I have excerpted these three brand problems from thirty-five problems that I list in my Brand Aid book. Here are problems twenty-two through twenty-four from that book:
Problem 22. Following challengers because it’s easier and produces more immediate results, rather than creating new ways to meet consumer needs
Analysis. If you are the market leader, this is an easy trap to fall into. If you are ahead, just match the competition to stay ahead—that way they can never catch up. That is a fairly common sailboat-racing tactic. The problem with this strategy is that you begin to play by your competitor’s rules. It is easier to win at your own game than at someone else’s. It may be a more natural reaction to match competitive moves, but as you are doing that, you are distracted from doing what you do best—playing your own game. And, remember, other competitors that are playing by different rules may not be far behind.
Problem 23. Not applying the latest product and service innovations to your flagship brand because it is getting too old and stodgy (a self-fulfilling prophecy)
Analysis. It is a tragedy to walk away from a brand you have invested in— and that might be investment of millions of dollars, over time. It is better to reposition, revitalize, and extend an aging brand than to ignore it. You should carefully monitor consumer opinion to ensure the brand is perceived as relevant and vital. Also, track the brand’s consumers to make sure they are not a shrinking or aging group. Often, new subbrands can make the parent brand more relevant to new consumer segments.
Problem 24. No central control of the brand portfolio (so that each brand team is free to apply the best differentiating features of one brand to each of the others in the portfolio).

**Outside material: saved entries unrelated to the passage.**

of an eV too large, as its gap is mostly wider than G₀W₀'s and lacks spin–orbit coupling. A substrate or a dielectric would narrow the gap, and make donors and acceptors shallower. A carrier spreads over the cell if its mean weight on the outer half of the atoms is over 60% of that on all. A charge that is only such a carrier isn't counted, and a method that doesn't hold a charge has no value for its levels. A defect that is positive at mid-gap acts as a donor, and one that is negative as an acceptor, while a neutral one may still be a deep trap. There two charges are given where a level lies within 0.1 eV, and a neutral defect's spread carrier counts as given up. The screening length is 2π times the in-plane polarisability. One-electron levels are Kohn–Sham eigenvalues above that method's valence band, aligned by the far atoms with no charge correction. They're among the ten bands on either side of the last filled one, less those that spread over the cell. Without spin or spin–orbit coupling each holds two electrons. HSE06's solid reservoirs have r²SCAN+rVV10's cells, which are scaled to its own minimum unless they hold layers, chains or molecules. In a limit that is rich in one of the host's elements, the monolayer sets the other's, and no further compound is considered. A method in which the monolayer is unstable against its elements has no such limits. Heights count from the bent sheet, and nearest atoms are in Å from the defect's middle, with z along the normal. Moments are Hirshfeld's. A small v is a vacancy.", "notes": ["At the charge -2, r²SCAN+rVV10 didn't hold a further electron at the defect.", "The charge +3 wasn't tried, and may be stable too.", "In HSE06 the charge +2 is stable over less than 0.1 eV, which is within the method's error."], "host_values": {"lattice_constants_Å": {"HSE06": [3.66], "r²SCAN+rVV10": [3.655], "rev-vdW-DF2": [3.683]}, "bonds_in_HSE06_Å": {"Sn–S": [2.56]}, "band_gap_eV": {"HSE06": 2.52, "screened hybrid": 3.58, "r²SCAN+rVV10": 1.95, "rev-vdW-DF2": 1.48, "r²SCAN+rVV10 with spin–orbit coupling": 1.96, "G₀W₀ from r²SCAN, on HSE06's structure": 3.38}, "valence_band_from_the_vacuum_eV": {"HSE06": -7.44, "screened hybrid": -8.03, "r²SCAN+rVV10": -7.11, "rev-vdW-DF2": -6.95, "r²SCAN+rVV10 with spin–orbit coupling": -7.11}, "static_screening_length_in_r²SCAN+rVV10_Å": 46.2, "carriers_trapped_by_the_perfect_sheet": {"about": "In the same cells and methods, the sheet with no defect was searched for a pair of holes or of electrons that traps itself, from joined atoms and broken bonds, and in HSE06 for a single carrier, from a few distortions. A positive depth means that they are lower trapped than in the band, and a negative one that the state is metastable. No barrier to trapping was calculated, and none of this was checked against a measurement.", "states": [{"carriers": "two holes", "structure_in_HSE06": "Of the host's atoms, these have drawn together: S–S from 3.66 to 2.11 Å. Of the host's atoms, these have drawn apart: S–Sn from 2.56 to 3.73 Å and S–Sn from 2.56 to 3.74 Å. The sheet bends by 0.2 Å across the cell.", "transition": "(+2/0)", "above_the_valence_band_eV": {"HSE06": 0.08, "screened hybrid": 0.51, "r²SCAN+rVV10": -0.37}}]}, "formation_energy_eV_per_formula_unit": {"HSE06": -1.36, "r²SCAN+rVV10": -1.38, "rev-vdW-DF2": -1.11}}, "formation_energy_when_neutral_eV": {"from solid Bi (R-3m) and α-S": {"HSE06": 2.35, "r²SCAN+rVV10": 2.39, "rev-vdW-DF2": 2.08}, "on the two limits": "They are lower bounds, since a guest's own compounds with the host's elements may form first, which can raise them by several eV.", "Sn-rich, with Bi from solid Bi (R-3m)": {"HSE06": 1.67, "r²SCAN+rVV10": 1.7, "rev-vdW-DF2": 1.53}, "S-rich, with Bi from solid Bi (R-3m)": {"HSE06": 2.35, "r²SCAN+rVV10": 2.39, "rev-vdW-DF2": 2.08}}, "charge_with_the_Fermi_level_at_mid_gap": {"HSE06": "+1", "screened hybrid": "+1", "r²SCAN+rVV10": "+1", "rev-vdW-DF2": "+1"}, "charges_stable_within_the_gap": {"HSE06": [2, 1, 0, -1], "screened hybrid": [2, 1, 0, -1]}, "charge_transition_levels": [{"transition": "(+2/+1)", "caution": "Some of these results are doubtful; see the notes after them.", "from_the_vacuum_eV": {"HSE06": -7.24, "screened hybrid": -7.25, "r²SCAN+rVV10": -7.22, "rev-vdW-DF2": -7.51, "r²SCAN+rVV10 with spin–orbit coupling": -7.02}, "above_the_valence_band_eV": {"HSE06": 0.2, "screened hybrid": 0.78, "r²SCAN+rVV10": -0.11, "rev-vdW-DF2": -0.57, "r²SCAN+rVV10 with spin–orbit coupling": 0.09}, "below_the_conduction_band_eV": {"HSE06": 2.33, "screened hybrid": 2.81, "r²SCAN+rVV10": 2.06, "rev-vdW-DF2": 2.05, "r²SCAN+rVV10 with spin–orbit coupling": 1.86}, "notes_on_the_results": {"caution": ["In HSE06 the perfect sheet's own level for trapped holes is deeper than this one or within 0.2 eV of it, so in this step the defect holds them little better, if at all. At the charge +2 the same atoms were 0.3 eV 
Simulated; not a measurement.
{"title": "A matched pair for the selective deposition of HfO₂: HfCp₂Cl₂, with Hacac as the inhibitor, on Cu(111) and on HfO₂", "precursor": "HfCp₂Cl₂ [dichlorobis(cyclopentadienyl)hafnium]", "inhibitor": "Hacac [acetylacetone (enol)]", "co-reactant": "H₂O [water]", "series": ["Selective deposition: each precursor, after Hacac [acetylacetone (enol)], on two surfaces. The first is bare Cu(111), and the second is amorphous HfO₂ with 6.7 OH per nm²", "Selective deposition: HfCp₂Cl₂ [dichlorobis(cyclopentadienyl)hafnium], after each inhibitor, on two surfaces. The first is bare Cu(111), and the second is amorphous HfO₂ with 6.7 OH per nm²"], "method": "Plane-wave PAW DFT, on periodic slabs. Learned potentials quenched any glass and proposed the poses and paths, and r²SCAN+rVV10 refined the lowest, so it gives the structures, bond lengths and charges. The other functionals' energies are single points on those structures, with hybrids only where the slab has a gap. A lower pose or path may exist, and only a few sorts of first reaction were searched. On a layer those were up to three sorts at what is left of the surface, and one attack on the inhibitor.", "known_errors": "Such calculations failed our test of whether they predict a measured selectivity. A kinetic rule, which we fixed beforehand, turned their energies into a call of growth on one surface, on the other, or with no selectivity. It was right for 22 of 50 published cases (44%), where always saying “no selectivity” is right for 25. Of the 25 selective cases it got 6 and had 3 backwards, and it called 9 of the other 25 selective. Where all the functionals agreed it was right for 19 of 38. On 24 further cases it got 11, as does that same guess. This tests the 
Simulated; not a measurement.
{"material": "Zn on ZnO(000-1)", "family": "contacts to zinc oxide and gallium oxide", "design": {"semiconductor": "ZnO", "face": "(000-1)", "contact": "Zn"}, "name": "Zn on ZnO(000-1)", "semiconductor": "ZnO", "semiconductor_face": "(000-1)", "contact": "Zn", "contact_structure": "hcp", "contact_space_group": "P6_3/mmc", "spin": "none, so any magnetic order is left out", "terminating_element": null, "segregated_element": null, "method": "Periodic cells of alternating semiconductor and contact, each with two interfaces and its own orientation of the contact, which takes the strain. The learned potential PET-MAD chose each cell's endings and arrangement. Our DFT code then relaxed all but the semiconductor's middle in r²SCAN (PAW, 480 eV). A barrier joins r²SCAN's Fermi level to the bulk's HSE06 band edges through the electrostatic potential in that middle, with spin–orbit coupling in the valence edge. It is the named face's, and the interface energy is the mean of that face's and the opposite one's. The interface energy is against the bulk semiconductor and the strained contact, whose strain energy is the learned potential's, at the chemical potentials given, which are in the middle of any range that is left free, and against the pure element for any added atoms. That with no reservoir has each cell at the potentials that favour it least, of those that the two crystals allow. A relaxation has settled once its forces are under 0.12 eV/Å and the next step promises under 0.03 eV, or once they are under 0.35 eV/Å and two steps have gained under 0.03 eV.", "check_against_measurements": {"summary": "This method failed its comparison with measurements on such contacts. Against published electron barriers of 28 contacts on ZnO and β-Ga₂O₃, it was 0.57 eV off (root mean square), and 0.28 eV too low on average. The difference between two contacts was 0.75 eV off, which is worse than the 0.25 eV of predicting none, as it makes barriers vary with the metal far more than measured ones do. Compounds and interface energies are unchecked. That comparison came before the search was made to favour stoichiometric faces, and a rerun of most of its cases was still worse than predicting none. The calculated gaps of ZnO and β-Ga₂O₃ are only 2.50 and 4.19 eV, against a measured 3.35 (as quoted in Allen's thesis, University of Canterbury, 2008) and 4.88 (as quoted by Mock et al., Physical Review B 96, 245205, 2017), so hole barriers are probably too low. So these values are this method's, and aren't known to be a real contact's.", "properties": {}}, "notes": ["on this polar face the barrier is rough, as the potential's slope in the semiconductor's middle is followed in a straight line to the face", "every interface is clean and at 0 K; the search lets the outer 3 to 4 Å of each crystal mix, which for a reactive metal can take up most or all of the contact, as that may be only 11 Å thick", "the search is short and can miss the lowest arrangement, and the barriers have no image lowering or band bending", "the k-mesh is shifted to leave out the zone's centre, so states at a band's very edge aren't sampled; a negative barrier means that the Fermi level lies in the band, and its size is rough", "VASP supplied the band edges' small steps from the k-mesh to the true extrema, and the spin–orbit shift", "in choosing the cells, any more or less O than a stoichiometric face has was priced at whichever end of the semiconductor's range of chemical potentials favours it least", "the search could add or remove outer atoms, so the element that meets the contact needn't be the one that usually ends this face"], "caution": "Some of these results are doubtful; see the notes after them.", "electron_barrier_eV": 0.04, "hole_barrier_eV": 2.46, "hse06_band_gap_eV": 2.5, "interface_energy_J_per_m2": 0.67, "interface_energy_with_no_reservoir_J_per_m2": 0.67, "values_are": "means over the cells", "cells_without_a_result": 0, "barrier_standard_error_eV": 0.16, "barrier_standard_error_is": "from the 0.27 eV by which such a contact's cells usually scatter", "chemical_potentials_against_the_elements_eV": {"Zn": 0.0, "O": -3.27}, "cells": [{"contact_face": "(0001)", "contact_strains_percent": [-5.9, -5.9], "area_angstrom2": 63.6, "formula": "O63Zn147", "electron_barrier_eV": 0.23, "hole_barrier_eV":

Analysis. Certain attributes, features, and benefits should be off-limits to certain brands within your portfolio. When the business is organized and run by product category or channel of trade (as opposed to brand), there is more pressure to apply the best ideas to all brands regardless of each brand’s positioning or intended point of difference. If the business is organized by brand and most people understand brand concepts, this is less likely to happen. P&G might offer several different brands of detergent, but each has a distinct point of difference. One might make clothes whiter, one might work best in cold water, one might take out tough stains, one might be gentle on the clothes, yet another might be hypoallergenic, etc. Since P&G manages by brand, the company really understands that points of difference are central to a brand’s success, whereas somewhere else (for example, in a company organized around product development or run by engineers), people might feel more pressured to add the best features they come up with to all their products. A highly placed brand management group or council should have the authority to ensure that brand teams, product development teams, business units, divisions, and subsidiaries don’t blur the lines between your organization’s brands. This council should guard against a “silo” or short-term approach to the business.